EJB3 – The much improved easy-to-use server-side component model

Earlier EJB versions have been criticized for their heavy-weight components model, but with EJB3 drastic improvements have been made to offer best possible server-side component available in the industry.

The primary goal of EJB3 is to reduce complexity EJB development model and provide ease-of-use and faster development approach to server-side components.

EJB3 has edge over other competing technologies with respect to server-side component model and I have highlighted some of the points below:
1. Annotations – The powerful feature of J2SE 1.5 contributes to the ease of development of EJB components. Using annotations, its “piece-of-cake” to convert a POJO to an Enterprise Bean.

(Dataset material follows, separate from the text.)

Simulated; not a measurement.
{"formula": "Be2TeSe", "space_group": "P-4m2", "property": "band gap", "method": {"name": "HSE06, without phonons or spin–orbit coupling, but for the values that name the coupling", "program": "dft", "known_error": "In our tests on 150 semiconductors to which it gave 1 to 4 eV, HSE06 missed the measured gap by 0.3 eV on average, and was up to about 1 eV too narrow in ionic ones."}, "notes": ["The change that spin–orbit coupling makes to the gap is from HSE06 made self-consistent with it.", "In our tests on 16 gaps under 4 eV, HSE06 with the coupling was 0.2 eV narrower than measured on average, and it can be 1 eV narrower in an ionic crystal."], "values": {"band_gap_eV": 2.62, "gap_type": "direct", "valence_top_at": "Γ", "conduction_bottom_at": "Γ", "least_direct_gap_eV": 2.62, "band_gap_with_spin_orbit_eV": 2.36, "least_direct_gap_with_spin_orbit_eV": 2.36}, "structure": {"cell": {"a": 3.834, "c": 5.407}, "sites": [["Be", "2g", 0, 0.5, 0.2705], ["Te", "1a", 0, 0, 0], ["Se", "1c", 0.5, 0.5, 0.5]], "relaxed_in": "r²SCAN", "starting_structure": "a calculated one from the Open Quantum Materials Database"}, "ground_state": {"method": "r²SCAN", "program": "dft", "energy_above_hull_meV_per_atom": 42, "band_gap_eV": 2.29, "band_gap_with_spin_orbit_eV": 2.04, "magnetic_order": "none"}, "run_times": {"this_property": ["HSE06 single point with band energies (4 atoms, 108 k-points, bands at 1 k-point): 6 s on 16 vCPUs (AMD EPYC).", "HSE06 single point (4 atoms, 75 k-points): 4 s on 16 vCPUs (AMD EPYC).", "HSE06+SOC single point (4 atoms, 75 k-points): 11 s on 16 vCPUs (AMD EPYC).", "Together these used 5.6 vCPU-minutes."]}}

2. Interceptors & Dependency Injection (DI) – DI provides optimization by resource injection during compile-time and frameworks like Spring have been using it for a long time. Utilizing the latest features of Core Java (J2SE 1.5 onwards), DI contributes in optimizing EJB3 development using Interceptors.
Developers can concentrate on business logic only and even log messages, security, etc. can be handled by Interceptors, which can be applied at method level or component level.

3. Elimination of Extra Classes – With EJB3, there is no need to provide Home Interface for Session Beans. Also, required interfaces for persistence entities have been eliminated as well.

4. Replacement of Entity Beans – Heavyweight Entity beans have been replaced by lightweight JPA Entities (POJO based) and it is a major shift in the way persistence has been handled so far. JPA takes the best of all worlds by providing best features of ORM tools (Hibernate, TopLink, IBATIS) , EJB2.1 CMP persistence model and JDOs.

5. Optional Callback Methods – Container Callback methods are optional and developers are no longer need to provide empty methods (general practice earlier) for these methods.

6. POJO Model – EJB3 has finally accepted plain Java objects for local/remote & enterprise bean classes and there is no need to implement any interface or extend any class. Annotations simplifies this process and bean type/client type are indicated by using annotations.

Though industry has already started using other persistence models (specially heavily relying on ORM tools) & POJO based frameworks for server-side component models, EJB3 has come up with new improved and standardized approach and it might be the revival of it.

Best of Luck to EJB3 model!!


  1. Great article. I wanted to know more about the ORM. I wanted to know how far EJBs have gone in terms of Object Oriented model. Does the new EJB support inheritence, hierarchy?
    That is something which has been the major differentiator between EJB and other ORM like Hibernate or Kodo.

  2. Well written - I almost thought I understood it there for a minute. . .

  3. EJB3 has all the answers in respect to persistence like ORM and it uses JPA Entities for ORA, which is standardized ORM. JPA supports inheritance as it is based on the concepts on OOPS only and uses class hierarchy, much simpler right!!